I finally found a spot to pull off and we took a gander at the beautiful valley.  It was breath taking and she wanted pictures but she refused to drive down to the bottom of the canyon where the rivers converge.  She did insist on stopping at the bridge for another scenic view and then it was off to her favorite destination of the entire trip, the Thunder Valley Casino.

The scary trip must have done something to her appetite because at the buffet she went through three plates of food including two steaks and two trips to the dessert bar.  The Czarina can eat but her performance at Thunder Valley was amazing.  We got in a good three hours of gambling and called it a night and headed home where we watched the worst movie about running ever made called "Running."

Sunday's highlights included a 14 mile long run around massive Land Park and a trip to the station.  She finally got a chance to see where I worked.  We also toured some of the neighborhoods in East Sacramento, Fair Oaks, and Carmichael.  We even went as far east as the dam at Folsom Lake which was pretty cool to see.

Sadly, our visit ended Monday morning as I had to drive her to the airport and head into work to produce the 5 p.m. news.  The Czarina had a good time and agreed that Sacramento was a pretty cool place. Hopefully this will put some umpf in her job search.  Our next rendezvous is just three weeks away when we hook up in Las Vegas for our marathon adventure in St. George!

Monday, August 30, 2010

Archives

11 months I blogged about my sense of loss of friendship.  I can count on one hand people who were friends that were near and dear to my heart but as time passed those friendships have slipped away.  One of my favorite friends reminded me quite gently in a comment that it's a part of the ebb and flow of what life brings us.

Sunday night I had an opportunity to renew a very old friendship.  One that stretches back to grade school.  I first remember Gary when I was in the second grade but we didn't become best buds for about two more years.  He was a little intimidating at first but then I think we discovered a mutual sense of mischievousness when it came to teachers, girls, and the social strata in general that comes in elementary school.  We spent a lot of time together and got into as much trouble as two kids growing up in a small town could get into without actually breaking the law.

The 6th grade was the best.  We had a great teacher Milton Pippenger who later went on to become an outstanding superintendent of schools in Kansas.  Mr.
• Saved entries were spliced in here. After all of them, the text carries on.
compound; symmetry; system; theory; result
Ta3W; -; film, in (110) orientation,, thickness ≈ 9 Å, V substituted for the outermost W; HISS; density of states within about 0.2 eV of the Fermi energy 0.809 states/eV per atom
Sr2Bi2O5; No. 14; neutral vacancy on the O sublattice (site 2 of 3), 36 atoms per supercell; r²SCAN; greatest distance moved by any host atom 0.188 Å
When orthorhombic BaGaK in Cmcm is calculated with r2SCAN, the incompressibility is 8 GPa.
In the lab, AgGaSe2 (I-42d) shows a density of 5.84 g/cm³ (chalcopyrite, X-ray) and a cohesive energy of 3.651 eV per atom (mass spectrometry). When chalcopyrite AgGaSe2 in I-42d is calculated with r2SCAN+rVV10, the ρ is 5.68 g/cm3, the ΔE vs. competing phases is -29 meV atom⁻¹ and the cohesive energy Ec is 3.40 eV per atom.
When orthorhombic In3Pt4Sr2 in Cmce is calculated with r2SCAN, the average volume per atom is 21.6 Å³/atom.
When Tl5Cd2Te5 in C2/m is calculated with r2SCAN+rVV10, the net magnetic moment μ is 0.00 μB/atom.
When tr3-CaSi2 is calculated with rev-vdW-DF2, the net magnetic moment μ is 0.00 μB/atom.
When the (11-22) face of hexagonal In3Sb3Zr10 in P-62m is calculated with r2SCAN, the specific surface energy is 1.53 J/m^2.
When the (001) face of monoclinic GdO6RuSr2 in P2_1/c is calculated with r2SCAN, the specific surface energy is 1.15 J/m^2.
We ran r2SCAN with independent particles and HSE06's gap, at long wavelengths on Ga2SbAs in I-42d (gap: HSE06, wavelength: 589, thickness: 500) and found that its long-wavelength refractive index (IPA) is 3.467 and its long-wavelength birefringence in the independent-particle approximation is 0.000.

First-principles data

crystal, space group, case, method, G0W0-corrected r2SCAN minimum direct band gap [eV], difference between the direct and fundamental band gaps (G0W0 from r2SCAN) [eV]
TiRb2Br6, "Fm-3m, cubic", start: r²SCAN, G0W0 from r²SCAN, 3.49, 0.03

Calculated properties

1. amorphous InGaZnO4 of low density (5.53 g/cm³), O atom (bonded to 1 In and 2 Ga; 3.92 Å from the defect) at interstitial H (charge -1; as a hydroxyl; nearest metals Zn at 2.4 Å, Zn at 2.4 Å, Ga at 2.5 Å, In at 2.9 Å and Ga at 2.9 Å): LAK on r2SCAN geometries (remark: such values missed their lab check; a learned potential made the glass; metals trap two of the electrons, and in HSE06 such forms are almost never as stable as charge +1; includes a lasting rearrangement of the glass) ¹⁷O quadrupole coupling constant (C_Q) 4.12 MHz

Simulation summary

revTPSS gives NbVP2 in Imm2, #44 (-4.5% biaxial strain in the (001) plane) a near-Fermi-level density of states (DOS, window half-width ≈ 0.2 eV) of 0.286 states/eV per atom and a ⟨vF⟩ of 2.892 10⁵ m/s.
HSE06@PBE gives a sheet of NbOBrI (-1.5% biaxial strain in its plane) a theoretical VBM–CBM gap of 1.72 eV.
PBE+D3(BJ) predicts that InGaZnO4 in R3m, #160 (+1.5% biaxial strain in the (0001) plane, other dimensions held) has an average electron effective mass of 0.17 m_0. In experiments on unstrained InGaZnO4 (amorphous), the electron mass is 0.34 m_e.
PBE gives A-type Y2O3 a unit-cell parameter a of 3.670 Å, a c-axis length of 5.898 Å, a density of 5.451 g cm⁻³ and a nearest-neighbor distance averaged over all atoms of 2.280 Å. In experiments on Y2O3 (cubic, Ia-3), the density is 5 g/cm³ (theoretical density, X-ray and pycnometer).
vdW-DF-cx gives rock salt SnTe an atomic volume of 31.4 Å³/atom. When it is measured, the volume is 31.11 Å³/atom (diffraction).
r2SCAN gives B2NP in P3m1 an E_f of -0.32 eV per atom.
MACE-MPA-0 (machine-learned potential) predicts that Li2ZnOSe in P4/mmm, #123 has a bulk modulus K of 70 GPa.
PBE predicts that SnSi4C5 in I-4m2, #119 has a theoretical Eg^dir of 1.228 eV.
PBEsol predicts that NiAs-type BaO in P6_3/mmc, #194 (-2.4% uniaxial strain along [1-100], other dimensions held) (remark: doubtful) has an average electron effective mass of 0.52 m_0. Measurements on unstrained BaO (phase not stated) find an electron mass of 0.86 m_e (500 to 700 K, polaron, Hall mobility).
HSE06 predicts that CdMnSeTe in Cm, #8 (+0.75% uniaxial strain along [100]) has a net magnetization of 0.00 μB per atom.
vdW-DF-cx gives ZrTiSn2Te8 in P2/m, #10 an atomic volume of 31.0 Å³/atom.
PBEsol predicts that Mn3Fe3GaGe in P4mm, #99 (+2.25% biaxial strain in the (001) plane, other dimensions held) has a near-Fermi-level density of states (DOS, window half-width ≈ 0.2 eV) of 0.861 states/eV per atom, a spin polarization around the Fermi energy of 14.14 % and a largest on-site spin moment of 2.211 μB.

DFT results

When Ac4O4Br3Cl [No. 107] is calculated with HSE06 hybrid DFT (remark: doubtful: it includes the strain energy of another functional's geometry), the enthalpy of mixing ΔH_mix from the P4/nmm end members AcOBr and AcOCl is 4.083 meV per atom.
DFT results

- VMo2Te4Se2 (space group P3m1): r2SCAN+rVV10 formation energy -0.5 eV/atom
- RbMnPaSe3 (space group Cmcm): r2SCAN+rVV10 formation energy -1.4 eV/atom
- CsRb2Np3S8 (space group R3m): r2SCAN+rVV10 formation energy -1.6 eV/atom
- Ti3AuZn2 (space group P4/mmm): r²SCAN formation energy -0.3 eV/atom
- Y2Au2Zn15 (space group R-3m): r²SCAN formation energy -0.3 eV/atom
- Li4Au2PbGe (space group P-4m2): r²SCAN formation energy -0.5 eV/atom
- Cs3NdTm2Se6 (space group C2/m): r2SCAN+rVV10 formation energy -2.0 eV/atom
- TlSnPS4 (space group Pna2_1): r2SCAN+rVV10 formation energy -0.5 eV/atom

Task: estimate the DFT (LDA) result for MnPtNi2 [P4/mmm, no. 123] (remark: doubtful).
Answer: magnetic moment 1.03 μB/atom

Q: What does PET-MAD-S 1.6 (machine-learned potential) give for Y4Ag3Zn [P4/mmm, no. 123]?
A: The elastic constant C44 is 34.82 GPa, the Poisson's ratio (Hill average) is 0.305, the longitudinal speed of sound in a polycrystal is 4.002 km/s, the transverse speed of sound in a polycrystal is 2.121 km/s and the elastic Debye temperature is 245.9 K.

DFT results

[hybrid DFT (HSE06)] Ba2BiSbO6 (R-3, #148): theoretical energy band gap = 2.81 eV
| Crystal | Space group | Method | Long-wavelength refractive index (mean over directions) | Birefringence (extraordinary less ordinary index) |
|---|---|---|---|---|
| tetragonal LiZn2AlO4 | I-42m, no. 121 | GGA-PBEsol | 1.896 | -0.003 |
Crystal, Theory, Remark, Result
gas-phase reaction BCl2(O2CH) → BCl2 + O2CH, ωB97M(2)//PBE0-D3(BJ), not checked against measurements, BDE_298 546.1 kJ mol⁻¹
gas-phase reaction Ge(NEt2)4 + HF → GeF(NEt2)3 + HNEt2, transition-state theory on PBE0-D3(BJ), not checked against measurements; the reactants first form a complex; the barrier from the reactants' complex may be much higher, log10 of the pseudo-first-order rate coefficient (s⁻¹) at 200 °C under 100 Pa of the co-reactant 1.2; log10 of the pseudo-first-order rate coefficient (s⁻¹) at 300 °C under 100 Pa of the co-reactant 1.3; log10 of the pseudo-first-order rate coefficient (s⁻¹) at 400 °C under 100 Pa of the co-reactant 1.4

Pippenger fanned the flames of what would become my life's work, journalism.

But Gary moved to Kansas City just before the start of the 7th grade and my life was somewhat adrift.  It took awhile for me to find my compass and it came in the form of another friendship.  But that's for another blog.  Gary and I remained friends but time and distance did its damage.
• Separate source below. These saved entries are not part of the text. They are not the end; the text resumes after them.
First-principles data

Within r2SCAN with HSE06 band edges, N on the S site (NS) in Li₂CdSnS₄ in Pmn2₁ (at (0, 0.68, 0.63), Wyckoff 2a) is found to have a trap level Et − Ev (2+/3+) of 0.17 eV, a trap depth Ec − Et (2+/3+) of 2.90 eV, a trap level Et − Ev (−/0) of 1.40 eV and a trap depth Ec − Et (−/0) of 1.66 eV. Within r²SCAN, a neutral Fe vacancy in Sc2FeSi2 in C2/m (Fe-rich) is found to have a formation enthalpy of 1.42 eV. a tellurium(IV) fluoride(103) slab in P2₁2₁2₁ (terminated by half a plane of F over F (out of TeF₃), half a plane of Te₂F₂, TeF₂ (out of TeF₃), 2 F, 2 F, half a plane of F and 2 F) was studied in r2SCAN+rVV10, where its change in distance of the outermost F atoms from the slab midplane on relaxation equals 0.00 angstrom. A randomly substituted solid solution of Al₃.₅Co₀.₅C₃ in R-3m was studied in r²SCAN, where its formation enthalpy equals -0.05 eV per atom.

| Crystal | Symmetry | Case | Method | Result | measured |
|---|---|---|---|---|---|
| L12 Ni3Ge | Pm-3m | - | DFT (PBEsol) | density of states within about 0.2 eV of the Fermi level 0.587 states/eV per atom; mean Fermi velocity 1.454 10⁵ m/s; shear modulus (Hill average) 99.73 GPa; Young's modulus (Hill average) 260.0 GPa; elastic constant C11 318.2 GPa; elastic constant C12 171.9 GPa | C11 = 263 GPa (L12), C12 = 143 GPa (L12) |
| orthorhombic S | Pbam | - | WC | density of states within about 0.2 eV of the Fermi level 0.484 states/eV per atom; mean Fermi velocity 7.525 10⁵ m/s | - |
| zinc-blende ZnS | F-43m | - | r2SCAN meta-GGA | melting point 1841 K | ZnS (phase not stated): melting point = 1850 °C, or 2123 K |
| beta-Li3N | - | +0.75% isotropic strain within the (10-10) plane | HSE06@PBE | calculated band gap 2.29 eV | unstrained Li3N (P6/mmm): band gap = 2.2 eV (300 K) |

First-principles data

At the DFT (PBEsol) level, tetragonal Mg2CdHgTe4 [I-4, no. 82] (+3% (001) biaxial strain) shows a hole mass (harmonic mean over directions) of 0.234 m_e, an energy relative to the unstrained cell of 6.342 meV/atom and a mean in-plane stress, positive in tension of 0.990 GPa.

According to GLLB-SC, 2H-GaP (at a pressure of 2 GPa) has a hole mass (harmonic mean over directions) of 0.310 m_e. In experiments on GaP (zincblende, F-43m) at ambient pressure, the hole mass is 0.5 m_e (300 K).

According to DFT (r2SCAN), orthorhombic Sc2TaNbO8 [Pnc2, no. 30] (+2.4% (001) biaxial strain) has a hole mass (harmonic mean over directions) of 2.243 m_e, an energy relative to the unstrained cell of 14.22 meV/atom and a mean in-plane stress, positive in tension of 8.298 GPa.

At the DFT (r2SCAN) level, rhombohedral Mg3Hg2SeTe4 [R3m, no. 160] shows a hole mass (harmonic mean over directions) of 0.227 m_e.

According to DFT (PBEsol), CdZnS2 [P3m1] (+2% biaxial strain in the (0001) plane) has a hole mass (harmonic mean over directions) of 0.405 m_e, an energy relative to the unstrained cell of 5.525 meV/atom and a mean in-plane stress, positive in tension of 2.138 GPa.

According to DFT (r2SCAN), tetragonal BaAgPO4 [I-4, no. 82] has a hole mass (harmonic mean over directions) of 6.639 m_e and a median energy of the optical transitions of 11.02 eV.

At the WC level, O3-NaCoO2 [R-3m] (+0.5% uniaxial strain along [1-100]) (remark: doubtful) shows a hole mass (harmonic mean over directions) of 4.436 m_e.

At the DFT (r2SCAN) level, orthorhombic IrAsTe [Pca2_1, no. 29] shows a hole mass (harmonic mean over directions) of 0.344 m_e and a median energy of the optical transitions of 3.717 eV.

Simulation summary

crystal  symmetry  method  remark  magnetic moment [μB per atom]
TlSrBiCl<sub>6</sub>  P3, #143  r2SCAN+rVV10  -  0.00
Al2Ge2Nd  P-3m1  r²SCAN  4f moments left out  0.00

Within r²SCAN, an O atom (bonded to 1 Ga and 2 Zn; 1.74 Å from the defect) at interstitial H (charge +1; as a hydroxyl; nearest metals Zn at 2.5 Å, In at 2.6 Å, Zn at 2.6 Å, Ga at 2.7 Å and Zn at 2.9 Å) in amorphous InGaZnO4 of low density (5.53 g/cm³) (remark: not checked against measurements; a learned potential made the glass; the structure isn't a minimum in HSE06; includes a lasting rearrangement of the glass; without the cell's charged background, about 0.2 eV higher per unit of positive charge; with the core hole its sign may differ) is found to have an O 1s binding energy shift in the initial-state approximation, relative to the O mean in the pristine film of 0.14 eV and an initial-state ΔBE(O 1s) vs. the same atom without the defect of 0.53 eV.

As fate or irony would have it we both ended up in Lawrence attending the same high school, but we never reformed the bond that we had shared in Abilene.  We had different friends and different interests, but through all the years we always kept track of each other.  The gulf that had grown was finally bridged in 1994 when I went to Boston to run the marathon and Gary offered to let me stay at his house.  My life, at the time, was in a shambles.  I never let on to Gary about my personal undoings but seeing him, reliving our "greatest hits," gave me a sense of renewal and revisiting the past helped me move forward with my life.

The latest twist in our enduring friendship came during my drive from Florida to California.  I don't why Gary decided to call me as I sat in a Amarillo steak house but he did and the glee in his voice was unmistakable when I told him that I was moving to Sacramento.  Gary had failed to mention in the occasional emails that we traded that he was slowly but surely moving to Sausalito while running his business in Boston.
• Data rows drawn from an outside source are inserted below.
[rev-vdW-DF2] α-cristobalite SiO2(101) with 4.9 Q³ silanols per nm², ordered monolayer of the silanetriol C4H12O3Si (O-H* + R-Si(OH)3 → O-Si(OH)2R* + H2O, R = butyl), areal density 4.9 nm⁻², 2-molecule supercell (remark: this kind of calculation missed its lab check; such tilts were far too large; the silanes aren't cross-linked): mean tilt of the tails from the surface normal = 13.5 degrees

First-principles data

compound & space group & system & method & elastic-constant Debye temperature T$_{D}$ [K] & experiment \\
\hline
cubic GaSb & - & under biaxial strain of -0.75% in the (110) plane & PBEsol & 256.4 & unstrained GaSb (F-43m): Debye temperature 265 K \\
hexagonal Mo$_{2}$CSi & P-6m2 & - & r²SCAN & 638.2 & - \\
AlB2-type ScB2 & P6/mmm & at 15 GPa & PBEsol & 1196 & ScB2 (AlB2 type, P6/mmm) at ambient pressure: Debye temperature 790 K (calorimetric, corrected value from low-temperature heat capacity) \\
TaWVRu & F-43m & - & r²SCAN & 374.9 & - \\
hexagonal AlAg & P6$_{3}$/mmc & - & PBEsol & 280.5 & - \\
hexagonal Mo$_{2}$AsP & P-6m2 & - & r²SCAN & 534.2 & - \\
Al2NP & P-4m2 & - & PBEsol & 625.7 & - \\
gamma-MoC & P-6m2 & P = 2.5 GPa & PBEsol & 827.3 & MoC (phase not stated) at ambient pressure: Debye temperature 620 K \\
rock-salt LaSe & Fm-3m & - & PBE & 245.1 & Debye temperature 231 K (NaCl type, calorimetric, from specific heat at helium temperatures) \\
fcc Ir & - & - & PBEsol & 449.9 & Debye temperature 420 K (calorimetric, fit of specific heat) \\
rhombohedral InScN$_{2}$ & R-3m & - & PBE & 570.3 & - \\
tetragonal VTiB$_{2}$ & P4/mmm & - & PBEsol & 763.5 & - \\
trigonal AlMoN$_{2}$ & P3m1 & - & PBEsol & 558.4 & - \\
hexagonal NbAs & P6$_{3}$/mmc & - & PBEsol & 361.8 & NbAs (Weyl semimetal phase, I41md): Debye temperature 450 K (single crystal, calorimetric, thermal relaxation calorimetry) \\
tetragonal NbHfC$_{2}$ & P4/nmm & superlattice period 2 + 2 & PBEsol & 640.7 & - \\
Cu3Au-type Ir$_{3}$Zr & - & - & r²SCAN & 403.3 & - \\
tetragonal GaAl$_{3}$N$_{4}$ & P-4m2 & - & PBEsol & 805.3 & - \\
cubic PbCd$_{3}$ & Pm-3m & - & PBEsol & 119.0 & - \\
tetragonal TaAs$_{2}$ & I4/mmm & - & PBEsol & 373.5 & - \\
cubic Mg$_{3}$CaO$_{4}$ & Pm-3m & - & PET-OMAD-S (machine-learned potential) & 832.8 & - \\
Ti2CuAl & P4/mmm & - & r²SCAN & 457.6 & - \\
ZrNbSi & P3m1 & - & PBEsol & 296.1 & - \\
rhombohedral Al$_{2}$GaScN$_{4}$ & R3m & - & PBEsol & 880.4 & - \\
hexagonal SiC & P-6m2 & - & PBEsol & 1064 & SiC (3C, F-43m): Debye temperature 1200 K (300 K) \\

Tonight we met up in a small restaurant in the East Bay to catch up.  Gary remains an anchor and a touchstone for my life.  Every time we get together he reminds me of when I was a snot-nosed gawky kid and gives me a glimpse of how far I've come in my life.  That's a good thing.  We may not terrorize the Bay Area the way we dreamed of terrorizing Abilene but we both still dream and that is a good thing indeed.